Clone the In2ItChicago repository into your preferred directory with Git Bash on Windows or a normal terminal otherwise: git clone https://github.com/In2ItChicago/In2ItChicago.git

If you have any issues, see the troubleshooting guide further down in this document.

Install Docker

Note: If you’re running Windows Professional, it’s recommended you use Docker for Windows over Docker Toolbox. This requires the use of Hyper-V, while Docker Toolbox requires the use of VirtualBox. Keep in mind that if you’re currently using VirtualBox, you can’t use Hyper-V at the same time. Make sure you disable one before trying to use the other.

For Windows Home, download the latest version from here. Documentation is here.
For Windows Professional or Enterprise, download from here. Documentation is here.
For Mac, download from here. Documentation is here.
For Linux, download from your package manager. Documentation is here (Other distros have links on the left side of the page).
Make sure you follow any OS and distro-specific instructions for setting up Docker. It may be helpful to go through the getting started guide here.

Extra Installation Steps for Linux (Ubuntu)

These steps are for Ubuntu. Arch Linux has Docker available in pacman without any manual steps required. Other distros may require different steps.

If you’re new to Docker or you’re recovering from a failed installation attempt, it’s best to start by uninstalling older versions of Docker: sudo apt-get remove docker docker-engine docker.io

Run: sudo apt-get update
Install the following packages:
sudo apt-get install apt-transport-https
sudo apt-get install ca-certificates
sudo apt-get install curl
sudo apt-get install software-properties-common
These allow apt to use a repository over HTTPS

Add Docker’s official GNU Privacy Guard (GPG) key
curl -fsSL https://download.docker.com/linux/ubuntu/gpg | sudo apt-key add -
This should print, “OK” to the terminal.

Run: sudo apt-key fingerprint 0EBFCD88
Verify that the Key Fingerprint line shows: 9DC8 5822 9FC7 DD38 854A E2D8 8D81 803C 0EBF CD88

Set up the stable Docker repository:
sudo add-apt-repository \ "deb [arch=amd64] https://download.docker.com/linux/ubuntu \ $(lsb_release -cs) \ stable" Run: sudo apt-get update again.
Install the latest version of Docker CE: sudo apt-get install docker-ce

If there were problems during the installation, try removing docker and starting over.
sudo apt-get purge docker-ce
sudo rm -rf /var/lib/docker

Run: sudo curl -L https://github.com/docker/compose/releases/download/1.21.2/docker-compose-$(uname -s)-$(uname -m) -o /usr/local/bin/docker-compose

Add executable permissions to the docker-compose binary: sudo chmod +x /usr/local/bin/docker-compose

Run docker-compose --version to verify it installed correctly. It should show a version and build number similar to: “docker-compose version 1.21.2, build 1719ceb”

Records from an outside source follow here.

Estimates, from a fitted model

# ML-estimated highest zone-centre phonon frequency [meV]; ML-estimated Debye temperature θ_D [K]; ML-estimated volume per atom [Å³]
KInAs2O7 (P21/c, monoclinic) 120, 348, 14.73
Rb1.54Cu0.51Ti7.49O16 110, 518, 12.51
Eu3.57Sc0.43Br6O 36, 176, 28.1
La2Li0.83Cu0.17O4 82, 384, 13.85
BaBrCl 22, 197, 31.3
In2TeSe2 29, 156, 33.0
Sr14Ga8Ge3 23, 222, 32.0
C2O (Pa-3, cubic) 300, 265, 13.58
Li4SiO4 (Cmcm, orthorhombic) 120, 771, 9.13
Ba3(PSe4)2 56, 190, 29.2
Na2Ni2O3 (Pnma) 84, 430, 11.46
Mg2As1.9P0.1O7 130, 537, 11.71
Rb2LiInCl6 40, 208, 26.4
Sr3CaNb2S9 54, 288, 23.8
YbSi (Cmcm, orthorhombic) 42, 290, 21.5
Ta5C6 81, 587, 10.97
AgCrMo2O8 120, 350, 12.49
K2PdI6 25, 110, 38.0
H2La2Ti3O10 220, 478, 11.47
BeSnP2 73, 441, 19.68
NaCdCO3F 190, 344, 12.77
Ni3Te4 29, 236, 20.5
Sr3Nb2CdO9 100, 403, 13.60
CoS2Br 57, 243, 20.4
Ba2Ho2O2S3 69, 256, 23.0
Sr3CaNb2O9 100, 464, 13.88
FeMoB2O6 160, 573, 9.52
Na4Zr5Pb2O16 85, 449, 12.72
Rb3Sb2Cl9 38, 167, 31.8
Li2Al2H17C5N15 470, 432, 9.29
TaGeAs 35, 390, 16.73
Cs2CrK8Br5O4 58, 182, 29.5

Surrogate-model predictions for known or invented materials (not calculations):

compound & space group & theory & SOC-corrected formation energy [eV per atom] \\
\hline
Mg$_7$Cu$_8$NiPd$_4$Au$_{28}$ & P4/mmm, no. 123 & ML-r2SCAN & -0.3 \\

ML estimates for materials that may not exist

formula	symmetry	method	result
NiCr2S4	Fd-3m	ML-r²SCAN	αV/3 at 300 K 8.6 ppm/K
Zr4GaFe6Ir4	P-42m	ML-r2SCAN, quasi-harmonic to first order	r2SCAN-calculated average linear thermal expansivity at T = 300 K 8.4 ppm/K
Cu3Te2	P21/m	ML-r2SCAN+rVV10	αV/3 at 300 K 18.9 ppm/K
Y6UO12	P21/c	ML-r2SCAN, quasi-harmonic to first order	r2SCAN-calculated average linear thermal expansivity at T = 300 K 7.8 ppm/K
TiZrGe2	Cmcm	ML-r²SCAN	αV/3 at 300 K 9.8 ppm/K
π-TmBO3	-	ML-r2SCAN, quasi-harmonic to first order	r2SCAN-calculated average linear thermal expansivity at T = 300 K 6.5 ppm/K
α-FeSi2	-	ML-r²SCAN	αV/3 at 300 K 8.1 ppm/K
Nb14Pd14Ru2Rh3Au7	I41md	ML-r2SCAN, quasi-harmonic to first order	r2SCAN-calculated average linear thermal expansivity at T = 300 K 8.8 ppm/K
CuSi	Pnma	ML-r2SCAN, quasi-harmonic to first order	r2SCAN-calculated average linear thermal expansivity at T = 300 K 13.1 ppm/K
Au4InSb3	P-6m2	ML-r²SCAN	αV/3 at 300 K 17.0 ppm/K
Pr21Nd3Bi32Au24	R3m	ML-r2SCAN, quasi-harmonic to first order	r2SCAN-calculated average linear thermal expansivity at T = 300 K 13.3 ppm/K
K2ZnZrSeS3	P1	ML-r2SCAN+rVV10	αV/3 at 300 K 21.1 ppm/K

| Crystal | Space group | System | Theory | Isotopically pure lattice thermal conductivity [W/(m K)] |
|---|---|---|---|---|
| Al$_2$CdTe$_4$ | I$\bar{4}$ | at 300 kelvin | ML-r2SCAN meta-GGA | 3.8 |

If the docker-compose command doesn’t work, add the following line to your ~/.bashrc file
export PATH="/usr/bin/docker-compose:$PATH"
Close and reopen your terminal(s) to apply the changes.

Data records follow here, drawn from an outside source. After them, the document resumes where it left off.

Values estimated by a neural network for possibly hypothetical materials (not simulated directly).

face-centered cubic lead | ML-r²SCAN | vibrational contribution to the free energy at 200 K -46.0 meV/atom
rhombohedral Rb6IBr5 [R3, #146] | ML-r²SCAN+rVV10 | vibrational contribution to the free energy at 200 K -37.9 meV/atom
triclinic V2In2SbTe3Se8 [P1, #1] | ML-r²SCAN+rVV10 | vibrational contribution to the free energy at 200 K -7.4 meV/atom
monoclinic Hf3TiSn2O12 [P2_1/m, #11] | ML-r²SCAN | vibrational contribution to the free energy at 200 K 58.8 meV/atom
tetragonal Sc2Mn4FeO14 [P4/mcc, #124] | ML-r²SCAN+U | vibrational contribution to the free energy at 200 K 66.1 meV/atom
La2CuSnO6 [P21/m] | ML-r²SCAN | vibrational contribution to the free energy at 200 K 41.6 meV/atom
monoclinic FeSbTe [P2_1/c, #14] | ML-r²SCAN | vibrational contribution to the free energy at 200 K 9.7 meV/atom
orthorhombic Ba2BiInTe5 [Pnc2, #30] | ML-r²SCAN+rVV10 | vibrational contribution to the free energy at 200 K -29.1 meV/atom
orthorhombic RbY(SeO3)2 [Pnma, #62] | ML-r²SCAN | vibrational contribution to the free energy at 200 K 41.4 meV/atom
Al3Cd8GaAg4Se16 [Pmn21] | ML-r²SCAN | vibrational contribution to the free energy at 200 K -8.5 meV/atom
AlGaAuF8 [Amm2] | ML-r²SCAN | vibrational contribution to the free energy at 200 K 43.1 meV/atom
rhombohedral MgV(BiO3)2 [R-3, #148] | ML-r²SCAN+U | vibrational contribution to the free energy at 200 K 44.8 meV/atom
NbO-type molybdenum mononitride | ML-r²SCAN | vibrational contribution to the free energy at 200 K 57.9 meV/atom
cubic Tm2SrS4 [Fd-3m, #227] | ML-r²SCAN | vibrational contribution to the free energy at 200 K 8.7 meV/atom
triclinic Ca2AlIn2SbTeSe9 [P-1, #2] | ML-r²SCAN+rVV10 | vibrational contribution to the free energy at 200 K -5.8 meV/atom
orthorhombic Cd3Ti2O7 [Cmc2_1, #36] | ML-r²SCAN | vibrational contribution to the free energy at 200 K 43.1 meV/atom
H12IrPb6SNF [P2] | ML-r²SCAN+rVV10 | vibrational contribution to the free energy at 200 K 122.1 meV/atom
monoclinic Rb2NdGdMo4O16 [P2/c, #13] | ML-r²SCAN | vibrational contribution to the free energy at 200 K 50.1 meV/atom
rhombohedral La4Ti3O12 [R32, #155] | ML-r²SCAN | vibrational contribution to the free energy at 200 K 48.4 meV/atom
monoclinic Nb2VTe4 [C2/m, #12] | ML-r²SCAN+rVV10 | vibrational contribution to the free energy at 200 K 1.5 meV/atom
triclinic Gd2(H3PO4)(SO4) [P-1, #2] | ML-r²SCAN | vibrational contribution to the free energy at 200 K 116.4 meV/atom
monoclinic Bi2P4O13 [C2/c, #15] | ML-r²SCAN | vibrational contribution to the free energy at 200 K 80.5 meV/atom
monoclinic Ba2Ni(BO3)2 [C2/m, #12] | ML-r²SCAN | vibrational contribution to the free energy at 200 K 70.4 meV/atom
monoclinic CaMg3Sc3Ag3S10 [Pm, #6] | ML-r²SCAN+rVV10 | vibrational contribution to the free energy at 200 K 14.8 meV/atom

Extra Installation Steps for Windows

I was unable to get Kitematic to work on Docker Toolbox, so I would recommend skipping that. Make sure virtualization is enabled in the BIOS. If you need to change virtualization settings, do a full reboot cycle, otherwise Windows may not report that the settings have changed. If you’re running Windows 10 Professional, you’ll need to make sure Hyper-V is enabled in the “Turn Windows Features On or Off” dialog. IMPORTANT: If you’re using Docker Toolbox on Windows Home edition, you’ll want to start the VirtualBox instance manually before starting Docker every time or Docker will complain about not having an IP address.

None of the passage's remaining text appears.